The statistics, from the Department of Education and Skills, are the first of their kind and officials say they probably understate the problem as not all LEAs complete their forms. Most of those excluded (80 per cent) were boys and the most common age for first exclusions was 13 or 14 – the third year of secondary school.
Since schoolboy Luke Walmesley was murdered by a 16-year-old fellow pupil, the NASUWT teachers’union has repeated its call for random weapons searches in schools. They have also appealed for a national database to assess the scale of the problem. Members in more than 40 schools have refused to teach violent pupils.
A spokesperson for the DfES said that although the figures seemed large, they represented less than 1 per cent of the total school population.
Advocates for children and parents say they often see another side of the statistics.
They say disabled children, mentally ill children and some minority ethnic groups are more likely to be excluded, and that certain schools exclude more readily than others.

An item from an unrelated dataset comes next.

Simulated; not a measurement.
{"formula": "Tl3BS3", "space_group": "P2_1/m", "property": "self-trapping of a carrier as a small polaron", "of": {"carrier": "electron"}, "method": {"name": "r²SCAN supercell at one k-point, searched from several distortions in PBEsol, with the carrier's self-interaction avoided by taking its energy from an orbital of the distorted, neutral cell and its forces from a run with a twentieth of it", "program": "VASP 6.6.1, with our DFT code for the permittivities", "known_error": "In 34 cases in oxides and halides, of which only three were free holes, it agreed with measurement on whether a carrier traps itself."}, "notes": ["A starting distortion around a single atom was calculated for Tl, and for no other element.", "Only a few of the crystal's bonds and sites were distorted, so a trap elsewhere isn't ruled out.", "The values leave out spin–orbit coupling.", "The remaining notes are on the crystal's structure and ground state.", "The gap in r²SCAN is typically 20 to 30% too narrow, by our tests.", "With spin–orbit coupling a gap in r²SCAN is usually too narrow, so it needn't be nearer the real one than the gap without."], "values": {"trapping_energy_eV": 0.0}, "structure": {"cell": {"a": 5.581, "b": 9.807, "c": 6.716, "beta": 97.71}, "sites": [["Tl", "2e", 0.1675, 0.25, 0.0168], ["Tl", "4f", 0.2772, 0.5517, 0.6728], ["B", "2e", 0.6102, 0.25, 0.7393], ["S", "2e", 0.3252, 0.25, 0.5713], ["S", "4f", 0.2497, 0.5881, 0.178]], "relaxed_in": "r²SCAN", "starting_structure": "a measured one from the Crystallography Open Database"}, "ground_state": {"method": "r²SCAN", "program": "our DFT code", "energy_above_hull_meV_per_atom": 0, "magnetic_order": "none"}, "notes_on_the_results": {"notes": ["The supercell has 56 atoms, and its images lie 11.9 Å apart. In that cell, at one mean-value k-point, away from Γ, VASP relaxed four starting distortions with PBEsol, in which none bound the electron, and then the likeliest of them with r²SCAN. In r²SCAN, at that k-point, the undistorted cell's lowest empty orbital is 70% on Tl, 15% on B and 14% on S, counting only what lies within spheres about the atoms, which would miss much of it if it is s-like.", "No self-trapped electron was found. From the likeliest starting structure it spread too far to count as localised in both functionals, even when the forces that it exerts on the atoms were artificially increased. So the trapping energy is given as 0. A large polaron, wider than the cell, isn't ruled out."]}, "run_times": {"this_property": ["Our DFT code, r²SCAN single point (14 atoms, 36 k-points): 4 s on 4 vCPUs (AMD EPYC).", "Our DFT code, r²SCAN single point (14 atoms, 120 k-points): 9 s on 16 vCPUs (Intel Xeon).", "Our DFT code, r²SCAN DFPT Γ-point phonons, permittivity and Born charges with their ground state (14 atoms, 40 k-points, further k-points of its own for the field's response): 85 s on 16 vCPUs (AMD EPYC).", "Our DFT code, r²SCAN DFPT Γ-point phonons with their ground state (14 atoms, 168 k-points): 70 s on 16 vCPUs (AMD EPYC)."]}}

Speaking at a conference last year Martin Ward of the Secondary Heads Association said the worst-affected schools were likely to be areas with high unemployment, disaffected broken families and many single parents.
He warned: “Sadly, schools in these areas have to be aware that they have a significant number of children who are likely to fly off the handle.” Besides disrupting a class, a difficult child will not achieve great academic results. With the pressure on schools to perform well the temptation to exclude a pupil, who can only drag down standards, must be high.
Once a child has been excluded, the statistics suggest that most fail to get a full education, and up to a tenth simply drop out of the education system altogether.
A DfES 2004 report said that a few excluded children were taught at home and some signed up for courses at further education colleges. But the largest number of pupils excluded were sent to pupil referral units. Around 67 new centres were opened around the country in 2002 and more are planned.
They all follow the basic statutory syllabus in literacy, numeracy and other subjects, but classes are much smaller, so teachers are able to give pupils more personal attention. PRUs also draw on support from educational psychologists and social workers.
There are no Catholic pupil referral centres, and so in theory if a child is excluded from a Catholic school he or she will be provided for by the local authority.
Yet I wasn’t able to find any published figures for exclusions from Catholic schools. A spokesman for the DfES said he thought there might be fewer exclusions from faith schools in general – an important reversal of the trend in rising exclusions.
“Faith schools are not immune from problems by any means,” the spokesman explained, “but they may have more pastoral support from members of the local church or mosque.” Bishop George Stack, Chairman of Westminster Diocese’s Department for Education and Formation, agreed. He insisted the onus was on Catholic schools to teach all children, irrespective of ability or temperament: “I would expect our schools to provide a safe and secure environment for all our pupils – even the disruptive ones,” he said.
“My own experience has been that they attempt this to the utmost of their ability.”